The project was split into three rough components. Most of the time was taken by reading and scouting relevant information from the massive material trove of 18.TETRA (the affectionate name given to our project). Textbooks, articles, and research spanning multiple decades were consulted; there were even a few articles in German (which I can understand). Once the right "pieces of the puzzle" were found, I worked alone to fit them together. There is no real way to describe this; one has to perform mathematical research to feel that way. Finally, we had several group meetings a week, to go over findings and patch up the missing links in each others' work.

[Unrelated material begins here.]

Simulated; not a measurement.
{"formula": "Ti5Si3B", "space_group": "P6_3/mcm", "property": "plasma frequency and Fermi velocity", "method": {"name": "r²SCAN", "program": "The DFT code and BoltzTraP2 26.3.1", "known_error": "In our tests on 28 metals, its plasma frequencies missed the measured ones by 13% in the median and were mostly too high, most of all in the magnets Fe and FeSn, at 1.7 and 2.6 times the measured."}, "notes": ["BoltzTraP2 interpolated the bands from 2964 irreducible k-points. The sums over the Fermi surface are at 300 K, without spin–orbit coupling. The plasma frequency is Drude's, unscreened. All electrons are taken to have one mean free path λ, which isn't calculated. Correlations that make electrons heavier are left out."], "structure": {"cell": {"a": 7.519, "c": 5.126}, "sites": [["Ti", "4d", "1/3", "2/3", 0], ["Ti", "6g", 0.2449, 0, 0.25], ["Si", "6g", 0.6012, 0, 0.25], ["B", "2b", 0, 0, 0]], "relaxed_in": "r²SCAN", "starting_structure": "a calculated one from the Open Quantum Materials Database"}, "values": {"plasma_frequency_eV": 2.97, "rms_fermi_velocity_1e5_m_per_s": 2.53, "resistivity_times_mean_free_path_1e-16_ohm_m2": 15.7, "lowest_plasma_frequency_eV": 2.39, "highest_plasma_frequency_eV": 3.88, "resistivity_times_mean_free_path_along_best_axis_1e-16_ohm_m2": 10.2, "resistivity_times_mean_free_path_along_worst_axis_1e-16_ohm_m2": 21.3}, "ground_state": {"method": "r²SCAN", "program": "dft", "energy_above_hull_meV_per_atom": 33, "magnetic_order": "none"}, "notes_on_the_results": {"notes": ["The plasma frequency is 2.39 eV in the ab plane and 3.88 along c, with a root mean square of 2.97. On their own k-mesh, these sums have 0.74 states per eV and atom at the Fermi level.", "The resistivity times λ is 21.3 × 10⁻¹⁶ Ω m² in the ab plane and 10.2 along c, with a harmonic mean of 15.7."]}, "run_times": {"this_property": ["r²SCAN single point with band energies, 13 runs (18 atoms, 216 k-points): from 7 s (bands at 35 k-points) to 45 s (bands at 988 k-points) on 16 vCPUs (AMD EPYC), summing to 6.2 min.", "BoltzTraP2, band interpolation and Boltzmann transport, 6 runs (18 atoms, 8 bands): from 4 s (190 irreducible k-points) to 1.7 min (2,964 irreducible k-points) on 4 vCPUs (AMD EPYC), summing to 2.3 min.", "Together these used 1.8 vCPU-hours."]}}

The takeaways from my first true mathematics research experience revolved around one aspect: structure. Despite my knowledge of group theory, and my acquisition of knowledge through the large amount of textbooks and resources consulted, I had not marshalled them in the optimal way. This is because I did not fully grasp the structure of research. Whereas mathematics competitions and self-exploration were about simple strategies—taking the correct approach off the metaphorical toolbox and using it, and just reading, reading, reading, respectively—research was far more complicated. Rather than having already-solved problems handed to us in bite-size pieces to challenge us, or expanding out on our own without a clear problem, we had defined problems without known solutions, and it was our job to find an answer, similar to how a Smurf invents a gadget that would take him to the moon1. In my view, there are few clear principles that can make research effective. One has to learn along the way, and experience is the only true guide. Discussing research philosophy is less fruitful than performing research oneself.
Footnotes
1In fact, the Smurfs never went to the moon, though they came distantly "close" in "The Astrosmurf". It is Dreamy's birthday, and he wishes to go to another planet. The Smurfs fulfill this by using magical potions to alter Earth's terrain and turn themselves into Swoofs.